**Work order**. Below are some records. Print exactly the lines between the one holding "N 2.726 3.788 8.977" and the one holding "Al 7.11 5.339 9.858", inclusive, and nothing else.

**Supplied data**.
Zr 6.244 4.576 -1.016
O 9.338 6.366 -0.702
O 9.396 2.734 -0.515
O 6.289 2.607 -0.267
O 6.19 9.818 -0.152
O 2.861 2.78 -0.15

...

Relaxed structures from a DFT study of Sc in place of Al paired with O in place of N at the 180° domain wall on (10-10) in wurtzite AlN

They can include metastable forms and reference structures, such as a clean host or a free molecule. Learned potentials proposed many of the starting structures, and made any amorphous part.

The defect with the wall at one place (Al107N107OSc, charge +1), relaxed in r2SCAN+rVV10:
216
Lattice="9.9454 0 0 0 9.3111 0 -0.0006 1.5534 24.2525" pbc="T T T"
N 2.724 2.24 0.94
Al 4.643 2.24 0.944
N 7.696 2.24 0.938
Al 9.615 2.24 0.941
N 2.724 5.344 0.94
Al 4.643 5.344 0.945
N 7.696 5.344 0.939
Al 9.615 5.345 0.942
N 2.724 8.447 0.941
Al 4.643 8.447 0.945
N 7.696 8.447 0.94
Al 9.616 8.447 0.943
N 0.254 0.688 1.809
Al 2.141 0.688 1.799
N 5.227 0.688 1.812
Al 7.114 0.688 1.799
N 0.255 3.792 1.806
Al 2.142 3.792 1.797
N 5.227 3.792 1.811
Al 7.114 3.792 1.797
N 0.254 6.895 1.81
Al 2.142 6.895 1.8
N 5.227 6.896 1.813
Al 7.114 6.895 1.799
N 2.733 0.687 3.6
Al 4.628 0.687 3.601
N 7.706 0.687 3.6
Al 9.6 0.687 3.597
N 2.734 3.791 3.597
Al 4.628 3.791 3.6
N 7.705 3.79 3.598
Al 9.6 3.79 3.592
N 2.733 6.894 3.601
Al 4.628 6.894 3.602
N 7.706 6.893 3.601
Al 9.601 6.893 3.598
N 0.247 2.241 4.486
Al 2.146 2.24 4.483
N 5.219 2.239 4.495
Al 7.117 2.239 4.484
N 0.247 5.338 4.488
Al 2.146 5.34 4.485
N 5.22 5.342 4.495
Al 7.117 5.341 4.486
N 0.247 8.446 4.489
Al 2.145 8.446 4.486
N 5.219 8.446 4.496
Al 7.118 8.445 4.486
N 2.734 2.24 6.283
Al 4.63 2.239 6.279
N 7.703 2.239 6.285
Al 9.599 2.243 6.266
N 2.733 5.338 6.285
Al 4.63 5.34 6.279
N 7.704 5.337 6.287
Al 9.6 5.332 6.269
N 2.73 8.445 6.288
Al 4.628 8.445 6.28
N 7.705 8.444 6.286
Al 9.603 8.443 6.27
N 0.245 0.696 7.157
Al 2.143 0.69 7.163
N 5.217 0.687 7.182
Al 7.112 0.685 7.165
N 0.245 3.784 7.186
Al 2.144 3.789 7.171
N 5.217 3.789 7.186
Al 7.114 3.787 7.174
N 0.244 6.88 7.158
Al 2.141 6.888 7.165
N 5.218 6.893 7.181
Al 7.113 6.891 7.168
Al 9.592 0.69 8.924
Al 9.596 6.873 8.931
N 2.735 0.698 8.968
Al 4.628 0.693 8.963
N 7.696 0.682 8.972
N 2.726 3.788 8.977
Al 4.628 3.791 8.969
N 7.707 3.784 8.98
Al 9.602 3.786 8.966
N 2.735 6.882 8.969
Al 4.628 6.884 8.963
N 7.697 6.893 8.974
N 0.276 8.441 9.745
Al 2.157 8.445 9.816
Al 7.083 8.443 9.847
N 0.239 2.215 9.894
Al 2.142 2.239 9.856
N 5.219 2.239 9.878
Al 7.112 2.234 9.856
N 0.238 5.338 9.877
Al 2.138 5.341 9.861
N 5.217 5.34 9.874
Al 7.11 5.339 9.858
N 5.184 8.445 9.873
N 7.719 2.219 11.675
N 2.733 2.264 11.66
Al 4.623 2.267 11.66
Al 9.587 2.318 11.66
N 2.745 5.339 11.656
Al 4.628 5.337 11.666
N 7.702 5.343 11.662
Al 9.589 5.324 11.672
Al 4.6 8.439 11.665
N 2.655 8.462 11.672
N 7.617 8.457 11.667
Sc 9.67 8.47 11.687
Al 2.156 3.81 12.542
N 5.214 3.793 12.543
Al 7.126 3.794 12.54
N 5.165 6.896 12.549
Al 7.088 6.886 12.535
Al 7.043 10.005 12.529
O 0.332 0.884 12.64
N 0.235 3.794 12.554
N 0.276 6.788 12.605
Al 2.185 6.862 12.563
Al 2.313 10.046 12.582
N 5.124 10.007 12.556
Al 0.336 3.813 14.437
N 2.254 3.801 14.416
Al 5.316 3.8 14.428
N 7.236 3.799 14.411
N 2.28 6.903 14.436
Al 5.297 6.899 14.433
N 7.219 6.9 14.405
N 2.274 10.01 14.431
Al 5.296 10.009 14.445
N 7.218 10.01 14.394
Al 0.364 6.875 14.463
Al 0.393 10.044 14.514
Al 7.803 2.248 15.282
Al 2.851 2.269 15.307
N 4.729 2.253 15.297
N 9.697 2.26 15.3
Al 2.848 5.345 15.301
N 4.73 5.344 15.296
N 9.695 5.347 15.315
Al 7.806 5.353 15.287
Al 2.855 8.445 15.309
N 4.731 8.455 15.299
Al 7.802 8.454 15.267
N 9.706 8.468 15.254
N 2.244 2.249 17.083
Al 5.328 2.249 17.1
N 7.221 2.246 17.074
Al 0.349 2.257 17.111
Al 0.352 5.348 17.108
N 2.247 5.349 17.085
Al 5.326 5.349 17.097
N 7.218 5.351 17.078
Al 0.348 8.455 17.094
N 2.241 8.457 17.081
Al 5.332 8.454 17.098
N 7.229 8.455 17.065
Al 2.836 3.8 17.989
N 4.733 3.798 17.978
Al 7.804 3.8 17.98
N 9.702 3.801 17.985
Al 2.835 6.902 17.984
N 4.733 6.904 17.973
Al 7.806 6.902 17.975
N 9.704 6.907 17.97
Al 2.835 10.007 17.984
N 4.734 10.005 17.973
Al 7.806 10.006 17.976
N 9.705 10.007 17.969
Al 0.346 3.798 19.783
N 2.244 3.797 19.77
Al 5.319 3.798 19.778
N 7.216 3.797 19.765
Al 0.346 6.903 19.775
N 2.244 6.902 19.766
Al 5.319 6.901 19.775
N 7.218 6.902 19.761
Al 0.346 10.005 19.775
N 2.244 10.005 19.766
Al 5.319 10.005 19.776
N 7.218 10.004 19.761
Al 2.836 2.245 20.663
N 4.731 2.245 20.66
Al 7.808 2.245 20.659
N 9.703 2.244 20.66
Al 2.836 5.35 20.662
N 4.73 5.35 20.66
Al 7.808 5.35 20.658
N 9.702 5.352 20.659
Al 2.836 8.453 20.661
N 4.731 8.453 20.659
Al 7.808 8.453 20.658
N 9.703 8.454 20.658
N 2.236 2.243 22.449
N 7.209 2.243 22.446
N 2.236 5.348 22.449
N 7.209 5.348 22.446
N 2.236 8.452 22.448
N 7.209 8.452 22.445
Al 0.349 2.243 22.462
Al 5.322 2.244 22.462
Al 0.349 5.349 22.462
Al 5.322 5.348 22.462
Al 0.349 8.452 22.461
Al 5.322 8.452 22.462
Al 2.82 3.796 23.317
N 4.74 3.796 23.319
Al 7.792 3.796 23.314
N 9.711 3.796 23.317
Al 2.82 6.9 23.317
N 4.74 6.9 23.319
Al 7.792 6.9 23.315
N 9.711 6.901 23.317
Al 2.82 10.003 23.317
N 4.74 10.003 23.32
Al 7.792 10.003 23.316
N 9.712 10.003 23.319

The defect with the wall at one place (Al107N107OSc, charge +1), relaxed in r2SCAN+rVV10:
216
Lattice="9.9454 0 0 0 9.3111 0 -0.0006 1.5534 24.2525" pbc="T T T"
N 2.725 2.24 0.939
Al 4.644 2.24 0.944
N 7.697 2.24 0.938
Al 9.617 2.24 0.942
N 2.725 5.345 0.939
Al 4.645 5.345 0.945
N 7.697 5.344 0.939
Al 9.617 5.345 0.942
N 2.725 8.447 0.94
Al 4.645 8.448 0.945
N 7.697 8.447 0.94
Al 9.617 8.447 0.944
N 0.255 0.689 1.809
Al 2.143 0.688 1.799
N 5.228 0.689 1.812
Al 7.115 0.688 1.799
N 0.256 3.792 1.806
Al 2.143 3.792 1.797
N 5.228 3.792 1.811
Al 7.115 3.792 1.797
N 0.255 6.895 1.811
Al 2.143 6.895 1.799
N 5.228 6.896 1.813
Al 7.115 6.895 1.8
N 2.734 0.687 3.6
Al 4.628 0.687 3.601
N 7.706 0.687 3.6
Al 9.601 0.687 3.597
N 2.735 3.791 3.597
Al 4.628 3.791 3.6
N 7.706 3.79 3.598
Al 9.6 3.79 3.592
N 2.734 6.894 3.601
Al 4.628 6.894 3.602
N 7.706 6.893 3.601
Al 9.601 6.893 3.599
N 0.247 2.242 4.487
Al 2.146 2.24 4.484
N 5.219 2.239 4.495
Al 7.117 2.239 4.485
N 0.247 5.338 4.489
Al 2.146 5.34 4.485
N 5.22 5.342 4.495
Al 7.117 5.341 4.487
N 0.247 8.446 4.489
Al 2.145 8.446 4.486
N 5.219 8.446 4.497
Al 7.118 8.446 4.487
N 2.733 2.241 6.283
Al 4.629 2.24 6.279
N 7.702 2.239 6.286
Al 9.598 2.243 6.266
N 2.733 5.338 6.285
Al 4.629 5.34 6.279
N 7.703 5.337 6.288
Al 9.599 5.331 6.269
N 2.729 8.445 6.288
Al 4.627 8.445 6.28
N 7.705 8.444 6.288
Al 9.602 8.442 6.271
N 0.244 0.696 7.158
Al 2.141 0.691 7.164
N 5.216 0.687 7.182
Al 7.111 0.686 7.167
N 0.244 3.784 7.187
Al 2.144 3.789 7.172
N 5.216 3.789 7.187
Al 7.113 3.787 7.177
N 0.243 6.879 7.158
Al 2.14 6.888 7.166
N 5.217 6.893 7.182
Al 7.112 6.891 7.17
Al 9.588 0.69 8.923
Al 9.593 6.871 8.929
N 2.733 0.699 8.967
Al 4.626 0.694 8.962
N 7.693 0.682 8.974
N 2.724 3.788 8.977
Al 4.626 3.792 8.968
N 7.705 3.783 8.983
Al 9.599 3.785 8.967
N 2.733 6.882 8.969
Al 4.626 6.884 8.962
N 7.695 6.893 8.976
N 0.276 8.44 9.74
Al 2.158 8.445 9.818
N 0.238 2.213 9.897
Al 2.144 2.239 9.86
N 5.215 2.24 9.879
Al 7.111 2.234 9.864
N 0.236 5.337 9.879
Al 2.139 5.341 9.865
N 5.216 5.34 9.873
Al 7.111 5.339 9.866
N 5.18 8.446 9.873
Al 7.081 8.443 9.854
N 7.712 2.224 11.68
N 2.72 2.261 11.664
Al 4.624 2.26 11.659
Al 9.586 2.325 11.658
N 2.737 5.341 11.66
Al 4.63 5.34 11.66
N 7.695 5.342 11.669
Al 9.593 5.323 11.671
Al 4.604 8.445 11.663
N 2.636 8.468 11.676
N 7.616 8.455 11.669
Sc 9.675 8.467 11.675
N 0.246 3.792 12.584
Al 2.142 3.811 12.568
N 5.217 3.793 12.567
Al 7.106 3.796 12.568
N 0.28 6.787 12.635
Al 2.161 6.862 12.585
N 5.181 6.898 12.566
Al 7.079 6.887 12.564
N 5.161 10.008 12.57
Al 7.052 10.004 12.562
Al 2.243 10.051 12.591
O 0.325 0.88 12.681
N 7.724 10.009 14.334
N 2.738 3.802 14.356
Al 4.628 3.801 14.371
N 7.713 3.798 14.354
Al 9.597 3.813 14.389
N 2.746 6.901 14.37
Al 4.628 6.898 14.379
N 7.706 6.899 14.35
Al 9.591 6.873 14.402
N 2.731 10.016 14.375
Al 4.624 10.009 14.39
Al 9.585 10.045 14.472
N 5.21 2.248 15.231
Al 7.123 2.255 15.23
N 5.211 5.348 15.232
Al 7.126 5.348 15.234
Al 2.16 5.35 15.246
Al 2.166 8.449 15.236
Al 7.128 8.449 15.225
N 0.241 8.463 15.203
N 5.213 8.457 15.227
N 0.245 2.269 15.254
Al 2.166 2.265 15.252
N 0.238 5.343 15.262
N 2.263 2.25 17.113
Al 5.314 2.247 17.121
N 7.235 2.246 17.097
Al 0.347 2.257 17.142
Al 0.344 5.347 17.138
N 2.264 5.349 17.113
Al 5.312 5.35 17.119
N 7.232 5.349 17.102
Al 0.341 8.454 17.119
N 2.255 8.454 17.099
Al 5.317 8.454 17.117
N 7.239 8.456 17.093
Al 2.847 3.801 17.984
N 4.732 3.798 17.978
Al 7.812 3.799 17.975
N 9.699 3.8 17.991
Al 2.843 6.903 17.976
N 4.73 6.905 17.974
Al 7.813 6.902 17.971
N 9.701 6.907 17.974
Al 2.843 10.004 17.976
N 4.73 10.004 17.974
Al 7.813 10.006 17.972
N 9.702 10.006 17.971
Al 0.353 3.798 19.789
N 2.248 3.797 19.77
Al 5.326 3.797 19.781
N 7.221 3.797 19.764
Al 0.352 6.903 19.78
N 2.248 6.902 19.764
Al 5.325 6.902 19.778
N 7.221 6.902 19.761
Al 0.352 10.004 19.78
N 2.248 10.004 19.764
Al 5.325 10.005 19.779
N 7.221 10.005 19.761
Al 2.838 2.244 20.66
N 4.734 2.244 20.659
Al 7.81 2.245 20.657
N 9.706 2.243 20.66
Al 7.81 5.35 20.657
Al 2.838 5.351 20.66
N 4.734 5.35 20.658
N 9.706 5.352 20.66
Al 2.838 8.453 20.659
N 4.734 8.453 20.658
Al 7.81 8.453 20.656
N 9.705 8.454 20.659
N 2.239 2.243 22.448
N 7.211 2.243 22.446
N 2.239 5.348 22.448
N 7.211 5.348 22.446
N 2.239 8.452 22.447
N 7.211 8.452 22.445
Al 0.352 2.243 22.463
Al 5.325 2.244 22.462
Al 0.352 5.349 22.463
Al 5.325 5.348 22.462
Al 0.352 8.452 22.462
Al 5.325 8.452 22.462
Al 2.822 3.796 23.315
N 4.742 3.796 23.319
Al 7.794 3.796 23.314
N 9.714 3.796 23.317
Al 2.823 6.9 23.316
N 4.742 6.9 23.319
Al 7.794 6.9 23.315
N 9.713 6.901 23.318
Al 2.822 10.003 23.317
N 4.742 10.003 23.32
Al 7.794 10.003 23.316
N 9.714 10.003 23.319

**Expected answer**.
N 2.726 3.788 8.977
Al 4.628 3.791 8.969
N 7.707 3.784 8.98
Al 9.602 3.786 8.966
N 2.735 6.882 8.969
Al 4.628 6.884 8.963
N 7.697 6.893 8.974
N 0.276 8.441 9.745
Al 2.157 8.445 9.816
Al 7.083 8.443 9.847
N 0.239 2.215 9.894
Al 2.142 2.239 9.856
N 5.219 2.239 9.878
Al 7.112 2.234 9.856
N 0.238 5.338 9.877
Al 2.138 5.341 9.861
N 5.217 5.34 9.874
Al 7.11 5.339 9.858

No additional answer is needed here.